How do you keep that momentum? How do you keep the course of a marathon?
Not every day. I accept that there are days I can’t or I do less. But, I do it at home if I can’t do it in a much more global sense. I have to also remind myself and reinforce this idea that no matter what I’m doing, if the intention is there, there’s movement forward.
I usually say yes to the conversation, and then I figure out whether or not it was worth having, as opposed to analysing it beforehand and then saying yes or no. I think that also is a step forward, because whether I’m talking to you, and there’s going to be an article on it, and somebody is going to read it somewhere and they’re going to be inspired, I don’t know this.
I don’t know what’s going to result from what we’re doing right now. But if I didn’t say yes to the conversation, nothing would happen.
So, that’s a little bit of the same way that I try to stay the course. But I faulter, just like everybody. This is something that we have to be open about. There are days I am sad or I’m upset, or I’m angry because I don’t see change. Or because I read one more thing about taking steps back in environmental laws and you just go, ‘How are we going to make progress?’
Here’s a terrible quote, but I’m going to do it anyway. When I was in high school a long, long time ago, in our school yearbook, I quoted MC Solaar, a French rapper, of all the people to quote.

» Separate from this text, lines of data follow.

We ran BEEF-vdW on K3Mo10O30 (C2/m) and found that its magnetic moment per atom is 0.00 μ_B/atom.
We ran PBE0 on orthorhombic BiO4Ta (remark: of the electrons alone, at long wavelengths) and found that its refractive index is 2.22 and its optical anisotropy Δn is 0.0475.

We ran mBEEF on HfGeO4 in I41/amd and found that its atomic volume is 11 A^3/atom. Experiment gives HfGeO4 (I41/a) a volume of 10.34 Å³/atom (diffraction).
When V2Pd8NiRu in C2/m (+0.8% uniaxial strain along [010]) is calculated with r²SCAN, the atomic volume is 14 A^3/atom.
When Si4C3Ge in Pmm2 is calculated with r²SCAN, the atomic volume is 12 A^3/atom.
We ran PET-OMAD-S (machine-learned potential) on In1 Nb3 in P63/mmc, hexagonal and found that its atomic volume is 18 A^3/atom. Experiment gives In1 Nb3 (Pm-3n) a volume of 18.64 Å³/atom (diffraction).
We ran PET-OMAD-S (machine-learned potential) on ordered Cd0.8Hg0.2Se in I-4, tetragonal and found that its atomic volume is 28 A^3/atom.
When gamma-LiBO2 is calculated with GGA-PBEsol, the atomic volume is 7 A^3/atom. Experiment gives LiBO2 (P21/c) a volume of 9.26 Å³/atom (diffraction).
We ran PET-OMat-S+D3(BJ) (machine-learned potential) on 1T-PtS2 (remark: doubtful: it relaxed to a cell whose proportions differ from the given one's by over 8%) and found that its atomic volume is 17 A^3/atom. In experiments on it, the volume is 18.26 Å³/atom (diffraction).
We ran GGA-PBEsol on Ba1 Na1 P1 in P4/nmm, tetragonal and found that its atomic volume is 28 A^3/atom. As measured, Ba1 Na1 P1 (P-62m) has a volume of 28.37 Å³/atom (diffraction).
When Fe1 Ir3 in R-3m, rhombohedral is calculated with HSE, the atomic volume is 14 A^3/atom.
We ran r2SCAN+rVV10 on Al5 Rh2 Ru3 in P2/m, monoclinic and found that its atomic volume is 13 A^3/atom.
When C1 Ca2 F2 N2 in P-3m1, trigonal is calculated with r²SCAN, the atomic volume is 14 A^3/atom.
When Mg1 Pb1 Se3 Sn1 in Imm2, orthorhombic is calculated with MACE-MPA-0 (machine-learned potential), the atomic volume is 27 A^3/atom.
When TiNb4CN4 in P3m1 is calculated with MACE-MPA-0 (machine-learned potential), the atomic volume is 11 A^3/atom.
We ran DFT-LDA on AgPN2 in I-42d (at 4 GPa) and found that its atomic volume is 10 A^3/atom.
When Ni1 Si2 Zr2 in P4/mbm, tetragonal is calculated with GGA-PBEsol, the atomic volume is 16 A^3/atom.
We ran rSCAN on VRe in Pm-3m and found that its atomic volume is 14 A^3/atom.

His quote is basically to take a step back to gain momentum, that’s the short version of it.
For me, the quote was important then for whatever reasons as a teenager they were, but sometimes we do have to take a step back in order to be better equipped to spring forward.

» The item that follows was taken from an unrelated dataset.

adsorbate-free Mo (110) facet, surface Mo atom (bonded to 10 Mo, and to C of the adsorbate; 0.1 Å above the adsorbate-free surface's top heavy atom; one of 2 alike) beside intact adsorbed C2H4, coverage 0.89 per nm² | PBEsol ΔSCF on r²SCAN+rVV10 geometries (remark: at best metastable, as a reacted form is lower) | Mo 3d5/2 core-electron binding energy (CEBE) from E_F on a scale anchored to one measured line 227.77 eV | Mo 3d5/2 binding energy shift relative to the substrate peak -0.13 eV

First-principles data

At the PBEsol level, LiAgS (Cmme) shows a bulk modulus B of 43 GPa.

That’s why when those days come, when it’s really difficult to feel like I’m making any change or I’m angry because I’m seeing so many steps backwards, or I’m seeing these horrid masks strewn everywhere in the oceans and going, ‘Oh my God, we spent so much time dealing with single use plastic and now we’re back at square one.’ I give myself a break because I am in it for the marathon and Beto Marubo is right.

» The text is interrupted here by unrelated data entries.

DFT results

Formula, Symmetry, System, Functional, d_min(Al–first shell) [Å], Largest Al–ligand distance in the first coordination shell [Å]
Ga2AlSbAs2, Cm, -, r2SCAN, 2.459, 2.664
Sb2RuAlO6, C2/m, -, PBEsol, 1.826, 1.965
MgAlSe2I, P2/m, -, PBEsol, 2.473, 2.473
Ga2AlN3, Cc, -, PBE, 1.900, 1.908
Ga5AlAs6, Cm, -, PBE, 2.483, 2.484
CdAl2Se2Te2, C2, -, PBEsol, 2.418, 2.626
GaAl3, C2/m, -, PBE, 2.849, 2.936
Ga2Al2SnO8, C2/m, -, PBEsol, 1.865, 2.034
ScAlO3, C2/m, -, PBE, 1.810, 2.139
AlIn3N2As2, Pm, -, PBEsol, 1.881, 2.024
Cu3In2AlO6, C2/m, -, PBEsol, 1.903, 2.004
CoAl7, P2/m, -, PBEsol, 2.560, 2.952
GaAlP2, Cm, -, r2SCAN, 2.360, 2.375
LaBiAl2O6, R32, +3.38% [1-100]/[0001] shear strain, PBEsol, 1.884, 1.937
Sc2InAlN4, P2/m, -, LDA, 2.114, 2.156
Y6ScAlN8, C2/m, -, PBEsol, 2.228, 2.303
In2GaAl2Sb5, Cm, -, r2SCAN, 2.667, 2.702
InGaAl2Sb4, Pm, -, PBEsol, 2.656, 2.703
Y2Al3BN6, Cm, -, PBE, 1.853, 2.016
Ga2Al2NP3, Pm, -, PBE, 1.952, 2.302
GaAl3O6, Cm, -, PBEsol, 1.778, 2.019
Ga3AlPSb3, Cm, -, PBE, 2.416, 2.704
Al4AsSb3, Cm, -, PBEsol, 2.475, 2.697
Ga5AlN6, Cm, -, PBEsol, 1.898, 1.905
Y6InAlN8, C2/m, -, PBEsol, 2.188, 2.261
InGa2AlO6, Cm, -, PBEsol, 1.762, 1.808
In2Al5, C2/m, -, LDA, 2.720, 3.206
Sc3InAl2N6, C2, -, r2SCAN, 2.074, 2.145
YGaAl2N4, C2/m, -, r2SCAN, 1.971, 2.253
Al2Zr2O7, C2/m, -, r2SCAN, 1.721, 1.829
YGaAlN3, Cm, -, PBEsol, 1.884, 1.937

Like he says, ‘You need to just take a breath, because if you’re going to keep doing this, you need to be well, you need to be healthy. You need to be rested.’ Those are all things that I have put a secondary importance on, but they’re not, they’re primary.
It’s not just a film. You’ve created a movement and you’ve touched thousands of people. Do you sometimes stand back and marvel at the scale of what you’ve done as well?
That’s interesting, you just asking me that makes me feel awkward because relishing any success is a tough one. I know there’s so much more to do, but as I’m hearing you, I’m like, ‘I would definitely recommend that to people.’ But to be honest, I don’t know if I do that enough.
Very recently, somebody said something that struck me; to accept it, you have to accept it on faith and that it’s true, as opposed to fact, data. There’s two sides of me, I’m the chaotic artist on one side. I wouldn’t let anybody in my brain to see what’s going on because it’s just insane and I have too many projects and ideas. And then I have my very organised to-do lists and that very organised to-do list side of me likes to see the data. I like to understand exactly what’s going on and know the whole process.
Beto Marubo’s brother, who is a lawyer, sat down with me when I was in the Amazon and we talked a little bit about what’s going on there. I was there in November showing them the film, which was very daunting. If there’s any audience that I actually care about, it’s the ones who are in the story. They watched the film and there’s no facial expression whatsoever. I’m just standing there watching this entire space of 150 indigenous representatives watching themselves on the camera and wondering, ‘Did I adequately share their message and their story?’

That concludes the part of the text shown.